MCS 595 Graduate Seminar, Fall 2003
This semester, we meet weekly in 712 SEO
on Thursdays at 11:00.
The theme of our seminar is "solving polynomial systems".
- Thu 28 Aug: "The Numerical Solution of Polynomial Systems
arising in Engineering and Science".
Explanation of table of contents in developing book project
joint with Andrew Sommese and Charles Wampler shows default
flow of seminar, eventually with some extra topics.
- Thu 4 Sep: "Introduction to Numerical Homotopy Continuation".
To illustrate the regularity issues, download
the Maple worksheet or look at
the html version.
- Thu 11 Sep: "Path Tracking". We saw the role of the gamma
constant to prevent paths running off to infinity and
discussed predictor-corrector methods with adaptive
step size control.
- Thu 18 Sep: "accessibility". Using resultants we showed that
all isolated solutions can be reached by a total degree homotopy.
- Thu 25 Sep: "multi-homogeneous homotopies". We motivated the
use of Bezout's theorem in multi-projective space via the
eigenvalue problem and showed the combinatorial root count
via linear-product start systems. This multi-homogeneous
Bezout number is computed as a (generalized) permanent.

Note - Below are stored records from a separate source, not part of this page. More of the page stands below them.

{"formula": "triclinic Ba16BeF48V7", "sg": "P-1", "xc": "r²SCAN+U", "bulk modulus [GPa]": 40}
{"formula": "Li2BeGeS4", "sg": "I-4", "xc": "DFT-r2SCAN", "bulk modulus [GPa]": 52}
{"formula": "Mg3CoV4P16O48", "sg": "P2", "xc": "r²SCAN+U", "bulk modulus [GPa]": 67}
{"formula": "monoclinic CaO8SrU2", "sg": "P2/m", "xc": "DFT-r2SCAN", "bulk modulus [GPa]": 150}
{"formula": "tetragonal Ni2Pt7Rh7Ta4", "sg": "P4/mmm", "xc": "DFT-r2SCAN", "bulk modulus [GPa]": 271}
{"formula": "orthorhombic Ir3Nb8W5", "sg": "Pmmm", "xc": "DFT-r2SCAN", "bulk modulus [GPa]": 258}
{"formula": "cubic Al3Au2Ge", "sg": "Pn-3m", "xc": "DFT-r2SCAN", "bulk modulus [GPa]": 109}
{"formula": "monoclinic AsPt4Si3", "sg": "P21", "xc": "DFT-PBEsol", "bulk modulus [GPa]": 155}
{"formula": "orthorhombic Pr2Se2Te", "sg": "Pnma", "xc": "DFT-r2SCAN", "bulk modulus [GPa]": 62}
{"formula": "RbTaO3", "sg": "Pm-3m", "xc": "DFT-PBEsol", "bulk modulus [GPa]": 200}
{"formula": "Ca3MnN3", "sg": "R-3", "xc": "DFT-r2SCAN", "bulk modulus [GPa]": 89}
{"formula": "rhombohedral Ba5F12Tl2", "sg": "R-3m", "xc": "r²SCAN+rVV10", "bulk modulus [GPa]": 40}
{"formula": "tetragonal CuPd3RhSc5", "sg": "P4/nmm", "xc": "DFT-r2SCAN", "bulk modulus [GPa]": 117}
{"formula": "triclinic Hg3Mg8TcTe12", "sg": "P1", "xc": "r²SCAN+rVV10", "bulk modulus [GPa]": 40}
{"formula": "monoclinic Fe2Ru8Si3Sn2Ti5", "sg": "C2/m", "xc": "r²SCAN+rVV10", "bulk modulus [GPa]": 248}
{"formula": "hexagonal BiRh2", "sg": "P63/mmc", "xc": "r²SCAN+rVV10", "bulk modulus [GPa]": 182}
{"formula": "triclinic As6Bi17GdSTe17", "sg": "P1", "xc": "r²SCAN+rVV10", "bulk modulus [GPa]": 29}
{"formula": "Ba2Zn3Ga5", "sg": "P-4m2", "xc": "r²SCAN+rVV10", "bulk modulus [GPa]": 55}
{"formula": "tetragonal As2CaNi2", "sg": "I4/mmm", "xc": "DFT-r2SCAN", "bulk modulus [GPa]": 93}
{"formula": "rhombohedral GeOs4Si3", "sg": "R3", "xc": "DFT-r2SCAN", "bulk modulus [GPa]": 215}
{"formula": "trigonal C24Ga4Li11", "sg": "P-3m1", "xc": "r²SCAN+rVV10", "bulk modulus [GPa]": 108}
{"formula": "AuIn2", "sg": "Fm-3m", "xc": "DFT-r2SCAN", "bulk modulus [GPa]": 68}
{"formula": "tetragonal N15Ti16", "sg": "P4/mmm", "xc": "DFT-r2SCAN", "bulk modulus [GPa]": 277}
{"formula": "monoclinic Li3NbS8Zn4", "sg": "P2", "xc": "DFT-r2SCAN", "bulk modulus [GPa]": 41}
{"formula": "triclinic CsS3Se3", "sg": "P-1", "xc": "r²SCAN+rVV10", "bulk modulus [GPa]": 13}
{"formula": "monoclinic Bi18GdSb5Se36", "sg": "Pm", "xc": "r²SCAN+rVV10", "bulk modulus [GPa]": 31}
{"formula": "BaPbAl4O2(BO3)4", "sg": "P-1", "xc": "DFT-r2SCAN", "bulk modulus [GPa]": 52}
{"formula": "moganite (O2Si)", "sg": "C2/c", "xc": "DFT-r2SCAN", "bulk modulus [GPa]": 26, "experiment": "O2Si (amorphous): bulk modulus = 37.8 GPa (298 K)"}
{"formula": "triclinic AsGe8Sb2Te5Zr8", "sg": "P1", "xc": "DFT-r2SCAN", "bulk modulus [GPa]": 93}
{"formula": "orthorhombic Cs3Na2P3Sn", "sg": "Cmce", "xc": "r²SCAN+rVV10", "bulk modulus [GPa]": 23}
{"formula": "tetragonal Hf5LaN24Sc18", "sg": "I4/mmm", "xc": "DFT-r2SCAN", "bulk modulus [GPa]": 222}
{"formula": "hexagonal Cd2Cu3Ga", "sg": "P63/mmc", "xc": "DFT-r2SCAN", "bulk modulus [GPa]": 112}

Calculated properties

[HSE06] rutile germanium(IV) oxide [P42/mnm], substitutional As on the Ge site paired with substitutional Sb on the Ge site: (+2/0) transition level above the valence band = 3.21 eV, (+2/0) transition level below the conduction band = 0.53 eV
[r²SCAN with HSE06 band edges] orthorhombic anhydrous magnesium sulfate (MgSO4) [Pnma], substitutional F on the O site, site 4c at 0.12 0.25 0.77: acceptor ionization energy (0/−1) = 4.14 eV, (0/−1) acceptor level below the conduction band = 3.71 eV
[HSE06] InGa7N8 [Cm], Ga vacancy, site 2a at 0.09 0 0.67 (remark: further charges may be stable): (+3/+2) triple donor level above the valence band = 0.80 eV, (+3/+2) triple donor level below the conduction band = 1.89 eV, (+2/+1) double donor level above the valence band = 0.94 eV, (+2/+1) double donor level below the conduction band = 1.76 eV, (+1/−1) transition level above the valence band = 1.21 eV, (+1/−1) transition level below the conduction band = 1.48 eV
[r²SCAN with HSE06 band edges] CaIn2S4 [Cccm], In vacancy: (−1/−2) double acceptor level above the valence band = 1.52 eV, (−1/−2) double acceptor level below the conduction band = 1.58 eV, (−2/−3) triple acceptor level above the valence band = 1.72 eV, (−2/−3) triple acceptor level below the conduction band = 1.39 eV
[HSE06] monoclinic divanadium pentoxide (V2O5) [C2/m], substitutional Nb on the vanadium site: (+2/0) transition level above the valence band = 0.89 eV, (+2/0) transition level below the conduction band = 2.24 eV
[r²SCAN+rVV10 with HSE06 band edges] orthorhombic CuScSb2S5 [Cmc21], Cu vacancy defect: acceptor ionization energy (0/−1) = 0.03 eV, (0/−1) acceptor level below the conduction band = 1.55 eV
[r²SCAN+rVV10 with HSE06 band edges] orthorhombic strontium thioindate (SrIn2S4) [Fddd], antisite In on the Sr sublattice, site 16f at 0.12 0.37 0.12: (+1/0) donor level above the valence band = 1.47 eV, donor ionization energy (+1/0) = 1.75 eV, acceptor ionization energy (0/−1) = 1.80 eV, (0/−1) acceptor level below the conduction band = 1.41 eV
[r²SCAN with HSE06 band edges] monoclinic Bi3In5S12 [C2/m], H interstitial (remark: further charges may be stable): (+1/−1) transition level above the valence band = 2.08 eV, (+1/−1) transition level below the conduction band = 0.01 eV
[HSE06] rhombohedral Sr7Hf(BO3)6 [R-3], substitutional Ni on the Hf site (remark: further charges may be stable): acceptor ionization energy (0/−1) = 1.13 eV, (0/−1) acceptor level below the conduction band = 5.00 eV, (−1/−2) double acceptor level above the valence band = 1.58 eV, (−1/−2) double acceptor level below the conduction band = 4.55 eV, (−2/−3) triple acceptor level above the valence band = 5.45 eV, (−2/−3) triple acceptor level below the conduction band = 0.67 eV
[r²SCAN+rVV10 with HSE06 band edges] tetragonal ordered CuIn0.5Al0.5Te2 [I-4], In vacancy defect (remark: further charges may be stable): acceptor ionization energy (0/−1) = 0.05 eV, (0/−1) acceptor level below the conduction band = 1.50 eV, (−1/−2) double acceptor level above the valence band = 0.38 eV, (−1/−2) double acceptor level below the conduction band = 1.17 eV, (−2/−3) triple acceptor level above the valence band = 0.73 eV, (−2/−3) triple acceptor level below the conduction band = 0.82 eV
[DD-RSH-CAM] triclinic CsSbH2Cl8 [P-1], native H interstitial: (+1/0) donor level above the valence band = 3.82 eV, donor ionization energy (+1/0) = 1.67 eV, acceptor ionization energy (0/−1) = 4.38 eV, (0/−1) acceptor level below the conduction band = 1.11 eV
[r²SCAN with HSE06 band edges] rhombohedral barium metatitanate, Ba vacancy defect: (+2/+1) double donor level above the valence band = 0.76 eV, (+2/+1) double donor level below the conduction band = 3.21 eV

Simulation summary

orthorhombic LiYGeSe$_{4}$ (0 1 0) (Pnma)
functional: r2SCAN+rVV10
remark: perhaps lowered by a distortion
γ$_{surf}$: 0.7 J m-2

Ca4Rh3H12 (Im-3m), (100) surface
functional: r²SCAN
γ$_{surf}$: 1.1 J m-2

When the (100) face of Al2 As2 Ga1 P1 in Immm, no. 71 (5.4 Å thick) is calculated with DFT (LDA) (remark: doubtful: it includes the strain energy of another functional's geometry), the surface energy is 1.06 J/m2.
We ran DFT-PBEsol on HfFe4Ni in F-43m and found that its bulk modulus is 191 GPa.
When Bi substituting for Mg in MgTe in R-3m (1 in 14) is calculated with HSE06+D3(BJ), the theoretical widest gap near the Fermi level is 0.850 eV, the theoretical gap between filled and empty levels is 0.850 eV, the net spin moment of the cell is 1 μB and the largest spin moment on one atom is 0.359 μB. When undoped MgTe (phase not stated) is measured, the band gap is 3.6 eV.
We ran SevenNet-l3i5 (machine-learned potential) on Al5 As4 Ga1 P2 in C2, no. 5 and found that its shear modulus (Hill average) is 26.50 GPa, its Young's modulus (Hill average) is 71.59 GPa, its highest zone-centre vibration of the computed cell is 282.0 cm⁻¹, its energy of mixing from Al3PAs2 and Ga3PAs2 in the Immm structure is -4.741 meV/atom, its Poisson's ratio (Hill average) is 0.350 and its longitudinal speed of sound in a polycrystal is 5.128 km/s.
We ran DFT-PBEsol on a (001) film of YAl (about 11 Å thick, with Si for the outermost Al) and found that its work function is 3.04 eV.
We ran SOGGA on Te_Cl (2-fold site) in a sheet of PuCl₃ (plutonium trichloride) (1 in every 24 substituted) and found that its work function is 5.34 eV.
When Li3 O4 Ru1 in P2/c, no. 13 is calculated with DFT-HSE06, the lattice constant a is 5.099 Å, the lattice constant b is 5.842 Å and the lattice constant c is 5.071 Å.
We ran DFT-PBEsol on neutral Nᵢ in vanadium aluminum carbide MAX phase in P6₃/mmc, no. 194 (32-atom cell, μ_i = μ_i(pure element)) (remark: doubtful: two programs disagree under PBEsol) and found that its formation energy is -0.67 eV.
We ran DFT-PBEsol on As1 Cr1 Te1 in Pca2₁, no. 29 and found that its lowest optical phonon at the zone centre (negative if imaginary) is 81.35 cm⁻¹.
When Br_S (site 3 of 3) in ordered InSbS₁.₅Te₁.₅ in R3m, no. 160 (1 in every 12 substituted) is calculated with TM (remark: doubtful: it includes the strain energy of another functional's geometry), the substitution energy is 0.06 eV.
We ran DFT-r2SCAN on Ca4Ag2InGa in R-3m and found that its lattice constant a is 5.259 Å and its lattice constant c is 25.76 Å.
When Fe substituting for Co in Ru3CoAl4 in P4/mmm (1 in 4) is calculated with MACE-MPA-0 (machine-learned potential), the substitution energy is 0.54 eV.
We ran v2-sregTM on the (100) face of Cu2 Si2 Yb1 in I4/mmm, no. 139 (7.8 Å thick) and found that its density of states within about 0.2 eV of the Fermi level is 0.352 states/eV per atom.
When the (110) face of CrB-type YGe (3.9 Å thick) is calculated with optB88-vdW, the density of states within about 0.2 eV of the Fermi level is 1.138 states/eV per atom.
We ran DFT-PBEsol on the (112̄0) face of As1 C2 Si1 Ti4 in P6̄m2, no. 187 (7.7 Å thick) and found that its surface energy is 2.40 J/m2.
When Ge1 Pb3 Te12 in I4/mmm, no. 139 is calculated with PET-MAD-S 1.6 (machine-learned potential), the bulk modulus is 42 GPa.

## Cu3GeN (Pm-3m)
WC results
D(E) averaged from about 0.2 eV below to about 0.2 eV above EF: 0.431 states/eV per atom

## Se2SnZn (R3m), at 2 GPa
r2SCAN0 results
calculated band gap: 1.5 eV

## AlCoNbNi (F-43m), -1% uniaxial strain along [111]
optB88-vdW results
D(E) averaged from about 0.2 eV below to about 0.2 eV above EF: 0.992 states/eV per atom
Fermi velocity averaged over the Fermi surface: 2.143 10⁵ m/s
degree of spin polarisation around EF: -24.52 %
maximum local spin moment: 0.535 Bohr magnetons

## IrPtSi (P4/nmm)
DFT-PBEsol results
remark: without LO-TO splitting
maximum zone-center phonon frequency (no LO-TO splitting): 487 cm-1

## HfAsP (P4/nmm)
RPA@r2SCAN results
ΔEf: -0.9 eV per atom

## Ag2BaBr8 (I422)
SevenNet-l3i5 (machine-learned potential) results
lowest zone-center optical phonon frequency (negative if imaginary): 24.58 cm-1

## AlAsHNa (P6_3mc), +2% uniaxial strain along [11-20], other dimensions held
DD-PBE0 results
calculated smallest valence-to-conduction band gap at the same k-point: 3.316 eV

## rock salt CaO (Fm-3m), at 4 GPa
DFT-PBEsol results
cell volume per atom: 13 A^3/atom
observed: CaO (Fm-3m) at ambient pressure: volume = 13.92 Å³/atom (300 K, diffraction)

## InAl2NAs2 (Cm)
DFT-HSE06 results
cell volume per atom: 19 A^3/atom

## Mg2O3Zn (Immm), at 8 GPa
DD-RSH-CAM results
calculated band gap: 6.8 eV

## zinc blende BP (F-43m), -2% biaxial strain in the (110) plane
PET-OMat-S (machine-learned potential) results
average lattice thermal conductivity at 300 K: 503.0 W/(m K)
average κL at 300 K (isotopically pure): 569.0 W/(m K)
observed: unstrained BP (F-43m): thermal conductivity = 350 W/(m K) (300 K)

## AsTeS2 (P1)
HSE06+D3(BJ) results
calculated smallest valence-to-conduction band gap at the same k-point: 1.100 eV

## GaY2 (I4/mmm)
DFT-HSE06 results
ΔEf: -0.5 eV per atom

## Cd4SSe4Zn (R3m)
DFT-r2SCAN results
cell volume per atom: 27 A^3/atom

## AcLaNa2Se4 (P2/m)
SevenNet-0 (machine-learned potential) results
cell volume per atom: 30 A^3/atom

## CuLiTi4 (Cmmm)
r2SCAN+SOC results
D(E) averaged from about 0.4 eV below to about 0.4 eV above EF: 0.731 states/eV per atom

## chalcopyrite N2SnZn, -1% biaxial strain in the (001) plane
PET-MAD-S 1.6 (machine-learned potential) results
lowest zone-center optical phonon frequency (negative if imaginary): 143.4 cm-1

## Al4LuY3 (Im-3m)
PET-OMat-S (machine-learned potential) results
compression modulus: 65 GPa

## Ag2BePbSe4 (I-4), on the lattice of BeAg2GeSe4
DFT-PBEsol results
lowest zone-center optical phonon frequency (negative if imaginary): -25.87 cm-1

## MgSe3Te2Zn4 (R3m), -2% biaxial strain in the (0001) plane
RS-DDH+SOC results
calculated band gap: 1.3 eV

## Hf2Te6Ti (C2/m)
r2SCAN+rVV10 results
lattice parameter along the a axis: 15.10 Å
b: 3.906 Å
length of lattice vector c: 9.544 Å
calculated density: 7.270 g/cm3
mean nearest-neighbor separation: 2.826 Å
β (conventional cell): 108.2 °

## CrNi5 (F-43m)
r2SCAN+rVV10 results
remark: not the ground state
net magnetic moment μ: 1.1 Bohr magnetons per atom

## CuNiSr2 (R3m)
DFT-PBEsol results
remark: without LO-TO splitting
maximum zone-center phonon frequency (no LO-TO splitting): 211 cm-1

## BiHf2NaO6 (R3), +1% uniaxial strain along [11-20]
DFT-PBEsol results
E_strained − E_unstrained: 0.769 meV atom⁻¹
uniaxial normal stress (compression negative): 1.864 GPa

According to HSE06-D3(BJ)//r²SCAN+rVV10 with a ωB97M-V cluster correction, the etch step (*O)SiF3 + H2O(g) + H2O(g) → *OH + H2O(g) + SiF3(OH)(g) (H2O breaking the last Si-O back bond, with a second H2O as the proton's relay; once the site has reacted with 2 HF) on amorphous SiO₂ with a surface OH density of 4.1 nm⁻² (initial d(Si-F) = 1.56, 1.57, 1.57 Å and d(Si-O) = 1.60 Å at the reacting Si, 1.60 Å bond broken, cell area 1.45 nm²) (remark: r2SCAN+rVV10 missed its lab check on barriers; one patch of a glass that a learned potential made; one site of one small amorphous model; the surface is metastable, as it has a lower form) has an intrinsic activation barrier (referenced to the adsorbed reactants) of 0.77 eV, a relative TS energy (separated reactants = 0) of -0.44 eV, a reverse activation barrier with respect to the adsorbed final state of 0.29 eV and an overall activation energy (maximum energy rise from any state to any later state, desorption included) of 1.36 eV.
According to HSE06-D3(BJ)//r²SCAN+rVV10, the reaction Si-H* + Ru(PhEt)(Et-chd) → Si-Ru(PhEt)(Et-chd·H)* (Ru(PhEt)(Et-chd) = (1-ethyl-1,4-cyclohexadiene)(ethylbenzene)ruthenium) on H-capped silicon (100)-(2×1) surface, one H on each atom of the dimers (lateral cell area: 1.18 nm²) (remark: r2SCAN+rVV10 missed its lab check on barriers; a lower path may exist; crowded by its periodic images) has a ΔE‡ (from the adsorbed state) of 1.28 eV and an E_TS − E(separated reactants) of 0.49 eV.
At the r²SCAN+rVV10 level, the reaction SiH2Cl2(g) → SiH2Cl* + Cl* (dissociative adsorption; the two halves go to the two atoms of one dimer) at whichever two nearby dimer atoms give the lowest path (bare Si and bare Si) on clean Ge(001)-2×1, with its top layer of Si (2.56 nm² cell) (remark: this method missed its lab check on barriers) shows a transition-state energy relative to the adsorbed state of 0.04 eV, a saddle-point energy relative to the separated reactants of -0.38 eV, an activation energy of the reverse reaction of 1.95 eV and an energetic span δE, max(E_j − E_i) with state j after state i of 0.04 eV.
According to HSE06-D3(BJ)//r²SCAN+rVV10 with a CCSD(T) cluster correction, the reaction SiH4(g) → SiH3* + H* (dissociative adsorption) at two bonded surface atoms (bare Ge and bare Ge) on otherwise H-terminated Ge(110) (1.36 nm² slab cell) (remark: r2SCAN+rVV10 missed its lab check on barriers) has a transition-state energy relative to the adsorbed state of 0.89 eV, a saddle-point energy relative to the separated reactants of 0.57 eV, an activation energy of the reverse reaction of 2.27 eV and an energetic span δE, max(E_j − E_i) with state j after state i of 0.89 eV.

- Thu 2 Oct: "general linear-product start systems".
We can generalize the multi-homogeneous homotopies by modeling
the product structures by general arrays of sets, instead of
using the same partition for every equation.
While these homotopies predate (and are to a great extent
surpassed by) the polyhedral methods, we introduced in this
lecture the exploitation of symmetry and the Minkowski
sum of Newton polytopes.
- Thu 9 Oct: "introduction to Newton polytopes".
We looked at a very sparse class of systems: polynomials with in
each equation exactly two monomials with nonzero coefficients.
We call these systems "binomial systems". With unimodular
transformations we showed that every binomial system has
exactly as many regular roots as the determinant of the
matrix of exponent vectors (taken in absolute value).
- Thu 16 Oct: "coefficient-parameter homotopy" by Anton Leykin.
Systems arising in mechanical applications like the design
of Stewart-Gough platforms have natural parameters, leading
up to the so-called coefficient-parameter continuation.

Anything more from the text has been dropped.